### [WHAT YOU SHOULD DO]
Using the data beneath this instruction, retype only the lines from the one that contains "vdW-DF2 (VASP) | 8×5×8 | not given" down to the one that contains "W 0.5 0.1806 0", both included, exactly as they appear.

### [RECORDS FOR THE EXERCISE]
Monoclinic TiWCoAl6 from first principles

TiWCoAl6 was built from TaWCoAl6 (P2; itself made from WAl2 by substitution) by replacing Ta by Ti.

Structure relaxed by r2SCAN in the program VASP. Also run on that structure: vdW-DF2 (VASP). Relaxed separately: PBEsol (VASP) and the machine-learned potential PET-OMat-S.

Computing times, on virtual CPUs of a shared Intel Xeon server
Method | k-points | One run
r2SCAN (VASP) | 8×5×8 | not given
r2SCAN (GPAW) | 8×5×8 | 3.9 min on 8 CPUs
PBEsol (VASP) | 8×5×8 | not given
vdW-DF2 (VASP) | 8×5×8 | not given
PET-OMat-S | n/a | under 1 s on 1 CPU
One run is the wall time to compute the 9-atom cell from scratch, at fixed geometry with those k-points, plus any analysis of its bands, orbitals and charges, which differs between methods.

A machine-learned potential finds that this structure, once disturbed, distorts and gains at least 30 meV per atom. The properties listed below are for a state with no moment on Co. vdW-DF2 is the second nonlocal van der Waals functional, made for molecules. The density of states is a broadened average over interpolated bands, and can be 20% or more from the value at the Fermi level itself.

The crystal is monoclinic (P2). Its primitive cell in fractional coordinates:
a, b, c = 4.799, 6.7, 4.754 Å; α, β, γ = 90°, 119.69°, 90°
Al 0.8477 0.5149 0.1761
Al 0.6485 0.836 0.8278
Al 0.1522 0.1509 0.3328
Al 0.1523 0.5149 0.8239
Al 0.3515 0.836 0.1722
Al 0.8478 0.1509 0.6672
Co 0 0.8341 0.5
Ti 0.5 0.4818 0.5
W 0.5 0.1806 0

At 0 K, PET-OMat-S finds it unstable, with imaginary vibration at the zone centre (down to 86i cm⁻¹).

Formation energy (eV/atom): r2SCAN gives −0.154, PBEsol gives −0.162, PET-OMat-S gives −0.177
Volume per atom (Å³): r2SCAN gives 14.75, PBEsol gives 14.72, PET-OMat-S gives 15.04
Density of states at E_F (states/eV per atom): r2SCAN gives 0.55, PBEsol gives 0.65, vdW-DF2 gives 0.64

It has no band gap in r2SCAN, and the states at the Fermi level are mainly Ti d and Co d.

### [SOLUTION TO THE EXERCISE]
vdW-DF2 (VASP) | 8×5×8 | not given
PET-OMat-S | n/a | under 1 s on 1 CPU
One run is the wall time to compute the 9-atom cell from scratch, at fixed geometry with those k-points, plus any analysis of its bands, orbitals and charges, which differs between methods.

A machine-learned potential finds that this structure, once disturbed, distorts and gains at least 30 meV per atom. The properties listed below are for a state with no moment on Co. vdW-DF2 is the second nonlocal van der Waals functional, made for molecules. The density of states is a broadened average over interpolated bands, and can be 20% or more from the value at the Fermi level itself.

The crystal is monoclinic (P2). Its primitive cell in fractional coordinates:
a, b, c = 4.799, 6.7, 4.754 Å; α, β, γ = 90°, 119.69°, 90°
Al 0.8477 0.5149 0.1761
Al 0.6485 0.836 0.8278
Al 0.1522 0.1509 0.3328
Al 0.1523 0.5149 0.8239
Al 0.3515 0.836 0.1722
Al 0.8478 0.1509 0.6672
Co 0 0.8341 0.5
Ti 0.5 0.4818 0.5
W 0.5 0.1806 0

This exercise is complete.